- SOURCE TEXT -
——————
Patrolman Frick said that after asking Nagy twice to put his hands behind his back so he could be placed in handcuffs, he resisted.
“After the second request, Mr. Nagy bladed his stance, facing me, he widened his feet a bit and started to raise his hands up and was clenching his fists,” wrote Patrolman Frick in his Narrative. “He then gritted his teeth and stared at me in my eyes. Fearing Mr. Nagy was going to start fighting me, I immediately took grab of one of his arms and Patrolman Fazio took grab of the other. We turned Mr. Nagy around and began placing him in handcuffs. Mr. Nagy began yelling at us and I took notice that a crowd was now coming out to see the commotion. There were also residents in the area looking out their windows.”
After telling the officers “there was no way” he was getting into the cruiser, Patrolmen Billings and Frick escorted Nagy to the rear of Patrolman Fazio’s cruiser anyway. Before putting him in the back seat, Patrolman Frick began “thoroughly searching” Nagy “per department policy.”
According to Patrolman Frick, Nagy refused to cooperate with the search, closing his legs when asked to widen his stance so he could check his pockets. When asked to take a seat in the cruiser, Nagy refused to do that as well.
“Mr. Nagy told me ‘no f*&king way.’ He then started pushing back against me, lowered his center of gravity and dug his feet into the ground, and started flailing side to side,” wrote Patrolman Frick in his Narrative. “He pushed his body weight towards me and Mr. Nagy is much taller and bigger than I.”
Patrolman Frick said that Nagy refused to cooperate and began to kick in his direction.
“I advised Mr. Nagy if he becomes assaultive, I would pepper spray him. I advised Mr. Nagy this three times. I also requested to Mr. Nagy multiple times to stop resisting, to no avail. It should be noted Mr. Nagy’s assaultive behavior had no legitimate purpose. Mr. Nagy would not stop his behavior and continued to twist his shoulders and kick his feet,” wrote Officer Frick in his Narrative. “At this time, I deployed a short one second burst of OC spray [pepper spray] to the forehead of Mr. Nagy from a distance of greater than three feet. Mr. Nagy immediately stopped his assaultive behavior and no longer was trying to kick at me, no longer spinning his shoulders side to side and he sat right down in the seat of the rear of the cruiser. Patrolman Fazio opened all windows of the patrol cruiser and transported Mr. Nagy to the police station to be booked according to department policy.”
——————
- REQUIRED ACTION -
According to the text on Nagy's arrest, from what distance did Patrolman Frick say he deployed the pepper spray? Please answer in a few words.

- GIVEN INFORMATION -
——————
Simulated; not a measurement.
{"material": "amorphous SiO₂/largely crystalline HfO₂ with an oxide layer of 50% Sm and 50% V", "family": "dipole layers between amorphous silica and largely crystalline hafnia", "design": {"dopant": "Sm", "codopant": "V", "share": 50}, "added_cations_1e14_per_cm2": {"Sm": 3.63, "V": 3.63}, "method": "Learned potentials made this structure. NEP89 quenched the two films, and PET-MAD relaxed them, and then, with every mass set to 25 u, melted the middle of the stack at 5000 K, held it at 3200 K for 4.5 ps, cooled it to 1400 K in 9 ps and then to 100 K, and relaxed it. r²SCAN in our DFT code at 500 eV (PAW, Γ point, dipole correction) then relaxed it for up to 12 steps, towards 0.12 eV/Å. Atoms tagged 0 stayed where the potentials put them, and those tagged 2 moved as one body. The undoped stacks' and crystalline oxides' values were calculated beforehand in our DFT code, with the same PAW files. A threshold shift is the vacuum step of a blank, which is the same stack with a layer of HfO₂, less this stack's. The learned potential is poor for open 4f shells, so it melted Y in place of Sm, and only the DFT relaxation tells the two apart. There Sm is trivalent, with its 4f electrons held in the core, so their levels are left out of the gap.", "check_against_measurements": "This method missed its check: for six elements, differences between mean shifts were 0.32 V off, where 0.25 was allowed and predicting no change gives 0.44. That supports a large change's direction, and not its size. The other quantities are unchecked. No measured shift was compared for Sm. No measured shift was compared for V.", "limits": "There is no silicon channel, gate metal or fixed charge, and the layer was put at the interface by hand. The potentials have no explicit long-range electrostatics. PET-MAD's energies favour large dipoles more than r²SCAN's do, so it probably exaggerates differences between layers. The slab's free faces can set its gap. The melt's height is fixed by an assumed volume for each oxide, which the added thickness mostly repeats.", "note": "This is one small glass. Its step scatters from glass to glass by 0.6 to 1.2 V, depending on the layer, so only the mean of many is a prediction. A state's shares are as our DFT code divides it among the atoms, and another division would give other shares.", "caution": "Some of these results are doubtful; see the notes after them.", "zero_of_the_shifts": "The blank only adds HfO₂ to HfO₂, which should shift nothing, yet its vacuum step lies 0.26 ± 0.05 V from that of the stack with no layer, for an unknown cause. So the zero of these shifts is unsure by about that much, and those from the blank were mostly more negative than the measured ones. This layer's mean shift is negative from the blank and positive from the stack with no layer, so the calculation doesn't show which way it moves a threshold.", "threshold_shift_of_all_cells_V": {"mean": -0.241, "standard_error": 0.066, "cells": 127, "mean_from_the_stack_with_no_layer": 0.026}, "r2SCAN": {"vacuum_step_hafnia_less_silica_eV": -0.852, "slab_gap_eV": 2.094, "highest_filled_state_shares": {"O": 0.94, "Si": 0.0, "Hf": 0.05, "V": 0.0, "Sm": 0.0}, "lowest_empty_state_shares": {"O": 0.27, "Si": 0.0, "Hf": 0.02, "V": 0.7, "Sm": 0.0}, "threshold_shift_V": -0.766, "largest_force_left_eV_per_angstrom": 0.182, "dopants": {"Sm": {"effective_coordination_number": 5.75, "oxygen_bond_angstrom": 2.349, "share_of_its_oxygens_on_Si": 0.29, "share_of_its_oxygens_on_Hf": 0.71}, "V": {"effective_coordination_number": 4.1, "oxygen_bond_angstrom": 1.736, "share_of_its_oxygens_on_Si": 0.06, "share_of_its_oxygens_on_Hf": 0.69}}, "Si_O_Si_bridges": 44, "oxygens_on_one_Si": 8, "O_O_bonds": 0}, "structure_from_the_learned_potentials": {"cell_angstrom": [10.5, 10.5, 30.0], "elements": "O O O O O O Si Si O Si Si O Si Si O O O Si O O O O O Si O Si O O O O O O Si O O Si Si Si O Si O O O O Si O O O Si O O Si Si Si O Si O O O Si O Si O O O Si O O O Si O O O Hf O Hf O O Hf O O O O O Hf Hf O O O O O O Hf O Hf O O O O Hf O O O O O O Hf Hf Hf Hf O O Hf O O O Hf Hf O O O Hf O O O Hf Hf Hf O Hf O O O Hf Hf O O Hf O O O O O Hf V Sm O O V Sm O O Sm O Sm O V O O V O O O O O O O O", "tags": "010010110101110000001111100001100101110110010101000011100010001111111111211221122212122212112112111122211112121122222122212122222121121112112111111111111111111111111111", "positions_angstrom": [[6.141, 8.973, 7.579], [9.023, 3.529, 11.035], [9.391, 1.949, 9.339], [10.166, 5.298, 6.533], [0.855, 7.853, 10.234], [6.963, 2.756, 8.692], [8.425, 3.214, 9.465], [2.494, 9.378, 13.831], [1.742, 6.793, 5.761], [4.903, 8.614, 10.559], [8.683, 5.002, 7.139], [10.072, 8.875, 12.441], [9.991, 9.278, 14.002], [0.834, 5.346, 13.269], [5.403, 3.307, 6.734], [3.148, 7.397, 7.938], [1.824, 9.548, 8.262], [3.17, 6.574, 6.533], [3.683, 3.306, 8.712], [4.172, 9.455, 9.328], [6.517, 8.341, 10.593], [6.248, 8.767, 14.349], [8.819, 7.258, 10.71], [3.017, 3.422, 10.211], [4.297, 7.104, 10.487], [0.199, 6.823, 6.283], [8.494, 9.266, 6.855], [4.538, 7.1, 5.805], [6.724, 8.22, 5.284], [3.115, 1.954, 10.932], [0.637, 1.747, 11.768], [7.877, 6.436, 6.918], [0.592, 8.653, 8.849], [1.396, 3.826, 10.413], [10.077, 9.801, 9.332], [9.005, 0.407, 9.863], [10.246, 7.624, 11.393], [5.312, 9.824, 13.456], [7.638, 0.006, 9.093], [7.32, 7.095, 11.276], [6.94, 9.26, 17.073], [3.407, 5.007, 6.785], [8.854, 4.558, 8.712], [0.177, 3.92, 12.896], [5.357, 8.448, 6.222], [8.634, 0.54, 11.402], [4.016, 9.436, 6.564], [2.435, 5.249, 13.216], [8.147, 7.855, 6.073], [7.968, 3.675, 6.454], [6.979, 1.038, 6.746], [7.304, 10.127, 7.567], [2.193, 1.394, 12.156], [5.019, 5.672, 10.206], [3.946, 10.032, 14.435], [4.506, 4.257, 7.7], [0.11, 7.644, 7.685], [5.345, 5.358, 8.614], [9.005, 8.131, 14.728], [3.329, 9.028, 8.012], [9.567, 7.525, 5.305], [6.842, 2.643, 7.082], [6.124, 0.684, 13.459], [0.042, 7.821, 21.087], [4.733, 9.331, 12.02], [7.414, 7.604, 14.423], [4.027, 4.549, 10.838], [6.674, 4.278, 17.353], [6.513, 5.734, 10.87], [0.158, 3.284, 11.399], [7.319, 6.646, 15.721], [2.241, 10.311, 12.5], [10.353, 3.584, 24.714], [2.785, 6.194, 14.931], [10.128, 2.318, 20.142], [10.351, 10.274, 23.189], [5.102, 9.156, 22.902], [6.791, 10.347, 21.004], [1.414, 6.576, 20.559], [5.101, 6.434, 22.702], [5.102, 3.904, 22.892], [6.85, 3.585, 24.712], [7.193, 1.36, 16.542], [8.601, 9.159, 22.896], [5.16, 1.124, 20.51], [6.852, 5.023, 23.183], [10.354, 6.39, 24.654], [10.349, 1.141, 24.666], [8.521, 10.466, 18.863], [1.601, 9.154, 22.897], [7.034, 2.335, 20.212], [9.636, 4.527, 16.889], [1.601, 7.682, 24.286], [3.262, 5.395, 21.052], [8.157, 3.245, 16.381], [8.602, 3.909, 22.9], [6.876, 5.342, 21.09], [1.934, 8.22, 19.284], [1.509, 2.753, 17.838], [6.819, 9.001, 19.087], [5.109, 1.183, 22.705], [8.602, 6.436, 22.7], [3.349, 8.83, 24.716], [6.846, 6.986, 18.768], [8.406, 8.346, 20.123], [4.574, 6.051, 15.66], [8.592, 1.137, 20.568], [1.602, 2.435, 24.291], [5.833, 6.151, 17.149], [5.101, 7.683, 24.289], [8.102, 3.243, 14.508], [0.577, 5.959, 14.76], [10.354, 5.021, 23.183], [3.352, 6.388, 24.658], [1.606, 6.431, 22.7], [10.35, 8.831, 24.713], [3.352, 10.268, 23.188], [10.255, 8.938, 19.382], [6.851, 6.391, 24.657], [6.852, 8.832, 24.715], [8.603, 1.189, 22.705], [8.568, 10.363, 16.697], [1.604, 3.902, 22.896], [10.208, 6.689, 18.865], [3.353, 3.582, 24.713], [3.353, 5.02, 23.183], [8.601, 7.686, 24.285], [5.103, 2.437, 24.287], [3.354, 1.14, 24.657], [6.491, 4.179, 19.525], [1.598, 1.182, 22.708], [4.486, 7.736, 17.901], [3.301, 0.372, 20.951], [6.852, 10.274, 23.19], [8.665, 6.345, 20.494], [10.353, 10.427, 21.022], [2.226, 3.068, 20.229], [8.602, 2.436, 24.292], [5.338, 0.023, 18.838], [1.042, 0.289, 18.743], [6.856, 1.142, 24.665], [8.446, 4.632, 19.335], [3.071, 9.78, 17.136], [1.467, 1.272, 20.589], [3.34, 4.392, 19.676], [0.008, 4.157, 18.928], [4.717, 5.146, 18.765], [9.912, 8.911, 17.299], [2.869, 2.489, 15.193], [10.001, 6.701, 16.54], [2.033, 5.262, 18.898], [4.679, 2.986, 19.854], [5.177, 0.188, 16.614], [10.443, 5.195, 21.025], [8.055, 1.537, 13.186], [2.752, 2.206, 13.466], [2.882, 8.247, 17.751], [7.421, 7.04, 12.909], [4.318, 2.099, 15.916], [0.908, 1.358, 17.324], [1.984, 7.236, 16.638], [2.522, 4.04, 15.598], [9.72, 1.666, 17.005], [0.207, 6.346, 12.196], [1.691, 1.241, 15.773], [1.008, 9.4, 14.581], [9.16, 0.09, 14.549], [2.861, 7.837, 13.773]]}, "structure_after_r2SCAN": {"cell_angstrom": [10.5, 10.5, 30.0], "elements": "O O O O O O Si Si O Si Si O Si Si O O O Si O O O O O Si O Si O O O O O O Si O O Si Si Si O Si O O O O Si O O O Si O O Si Si Si O Si O O O Si O Si O O O Si O O O Si O O O Hf O Hf O O Hf O O O O O Hf Hf O O O O O O Hf O Hf O O O O Hf O O O O O O Hf Hf Hf Hf O O Hf O O O Hf Hf O O O Hf O O O Hf Hf Hf O Hf O O O Hf Hf O O Hf O O O O O Hf V Sm O O V Sm O O Sm O Sm O V O O V O O O O O O O O", "tags": "010010110101110000001111100001100101110110010101000011100010001111111111211221122212122212112112111122211112121122222122212122222121121112112111111111111111111111111111", "positions_angstrom": [[6.141, 8.973, 7.579], [8.993, 3.52, 11.026], [9.391, 1.949, 9.339], [10.166, 5.298, 6.533], [0.876, 7.825, 10.204], [6.963, 2.756, 8.692], [8.421, 3.209, 9.454], [2.447, 9.39, 13.699], [1.742, 6.793, 5.761], [4.894, 8.6, 10.53], [8.683, 5.002, 7.139], [10.074, 8.876, 12.324], [9.975, 9.379, 13.853], [0.781, 5.354, 13.159], [5.403, 3.307, 6.734], [3.148, 7.397, 7.938], [1.824, 9.548, 8.262], [3.17, 6.574, 6.533], [3.683, 3.306, 8.712], [4.172, 9.455, 9.328], [6.5, 8.335, 10.515], [6.189, 8.771, 14.286], [8.796, 7.296, 10.576], [3.006, 3.43, 10.188], [4.287, 7.09, 10.488], [0.199, 6.823, 6.283], [8.494, 9.266, 6.855], [4.538, 7.1, 5.805], [6.724, 8.22, 5.284], [3.102, 1.923, 10.799], [0.63, 1.744, 11.696], [7.877, 6.436, 6.918], [0.592, 8.653, 8.849], [1.386, 3.843, 10.395], [10.077, 9.801, 9.332], [9.005, 0.404, 9.862], [10.214, 7.602, 11.309], [5.254, 9.825, 13.412], [7.638, 0.006, 9.093], [7.322, 7.109, 11.196], [7.108, 9.444, 16.938], [3.407, 5.007, 6.785], [8.854, 4.558, 8.712], [0.158, 3.891, 12.872], [5.357, 8.448, 6.222], [8.618, 0.54, 11.392], [4.016, 9.436, 6.564], [2.378, 5.295, 13.034], [8.147, 7.855, 6.073], [7.968, 3.675, 6.454], [6.979, 1.038, 6.746], [7.304, 10.127, 7.567], [2.199, 1.424, 12.055], [5.015, 5.662, 10.207], [3.879, 9.989, 14.367], [4.506, 4.257, 7.7], [0.11, 7.644, 7.685], [5.345, 5.358, 8.614], [8.963, 8.283, 14.604], [3.329, 9.028, 8.012], [9.567, 7.525, 5.305], [6.842, 2.643, 7.082], [6.021, 0.708, 13.541], [0.174, 7.954, 20.937], [4.741, 9.364, 11.959], [7.415, 7.682, 14.326], [4.043, 4.522, 10.837], [6.724, 4.468, 17.198], [6.515, 5.729, 10.857], [0.146, 3.278, 11.367], [7.363, 6.728, 15.624], [2.251, 10.35, 12.392], [10.451, 3.712, 24.569], [2.768, 6.237, 14.747], [10.23, 2.438, 20.083], [10.449, 10.402, 23.044], [5.199, 9.284, 22.757], [6.886, 10.494, 20.855], [1.512, 6.683, 20.381], [5.199, 6.562, 22.557], [5.2, 4.032, 22.747], [6.947, 3.713, 24.567], [7.376, 1.539, 16.351], [8.699, 9.288, 22.751], [5.255, 1.279, 20.368], [6.949, 5.151, 23.038], [10.452, 6.518, 24.509], [10.447, 1.269, 24.521], [8.637, 10.606, 18.756], [1.698, 9.282, 22.752], [7.142, 2.489, 20.008], [9.725, 4.557, 16.683], [1.698, 7.81, 24.141], [3.343, 5.522, 20.899], [8.152, 3.446, 16.208], [8.7, 4.037, 22.755], [6.994, 5.474, 20.928], [2.094, 8.287, 19.057], [1.921, 2.547, 17.712], [6.898, 9.19, 18.938], [5.207, 1.311, 22.56], [8.699, 6.565, 22.555], [3.446, 8.958, 24.571], [6.598, 7.27, 18.552], [8.484, 8.363, 19.868], [4.58, 6.141, 15.437], [8.68, 1.282, 20.445], [1.699, 2.563, 24.146], [5.772, 6.292, 16.97], [5.198, 7.812, 24.144], [8.003, 3.551, 14.357], [0.565, 6.037, 14.614], [10.451, 5.149, 23.038], [3.45, 6.516, 24.513], [1.704, 6.56, 22.555], [10.447, 8.96, 24.568], [3.449, 10.397, 23.043], [10.335, 9.076, 19.263], [6.948, 6.519, 24.512], [6.95, 8.961, 24.57], [8.7, 1.317, 22.56], [8.742, 10.548, 16.592], [1.701, 4.03, 22.751], [10.366, 6.79, 18.746], [3.45, 3.71, 24.568], [3.45, 5.148, 23.038], [8.698, 7.815, 24.14], [5.201, 2.565, 24.142], [3.452, 1.268, 24.512], [6.579, 4.345, 19.356], [1.695, 1.31, 22.563], [4.442, 8.2, 17.301], [3.41, 0.521, 20.807], [6.949, 10.403, 23.045], [8.827, 6.421, 20.383], [10.406, 10.541, 20.923], [2.303, 3.207, 20.087], [8.7, 2.564, 24.146], [5.394, 0.175, 18.69], [1.088, 0.3, 18.761], [6.954, 1.27, 24.52], [8.541, 4.836, 19.115], [2.73, 10.168, 16.967], [1.553, 1.377, 20.464], [3.42, 4.497, 19.537], [0.175, 4.151, 18.688], [4.768, 5.295, 18.58], [10.057, 9.081, 17.173], [2.872, 2.613, 15.003], [9.943, 6.82, 16.404], [2.155, 5.365, 18.698], [4.781, 3.148, 19.73], [5.205, 0.229, 16.404], [10.56, 5.299, 20.875], [7.944, 1.712, 13.126], [2.819, 2.325, 13.266], [2.798, 8.521, 17.453], [7.444, 7.11, 12.82], [4.319, 2.2, 15.731], [1.245, 1.198, 17.16], [1.979, 7.426, 16.397], [2.484, 4.164, 15.458], [10.056, 1.668, 16.955], [0.047, 6.267, 12.076], [1.678, 1.393, 15.416], [0.981, 9.433, 14.458], [9.212, 0.225, 14.395], [2.795, 7.858, 13.545]]}, "notes_on_the_results": {"known_limit": "Where our DFT code holds a lanthanide's 4f shell in the core, it uses pslibrary's PAW files with an added f projector. That projector was set by agreement with VASP, so a repeat in VASP isn't wholly independent. "}, "run_times": ["melt and quench of 2 cells with the learned potential PET-MAD, 64 runs (168 atoms): 2,203 to 5,305 s each on 4 vCPUs (AMD EPYC, Intel Xeon).", "r²SCAN relaxation in our DFT code, 128 runs (168 atoms): 153 to 782 s each on 16 vCPUs (AMD EPYC, Intel Xeon).", "HSE06 single point in our DFT code, 4 runs (168 atoms): 536 to 917 s each on 16 vCPUs (AMD EPYC)."]}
——————
- WORKED SOLUTION -
Greater than three feet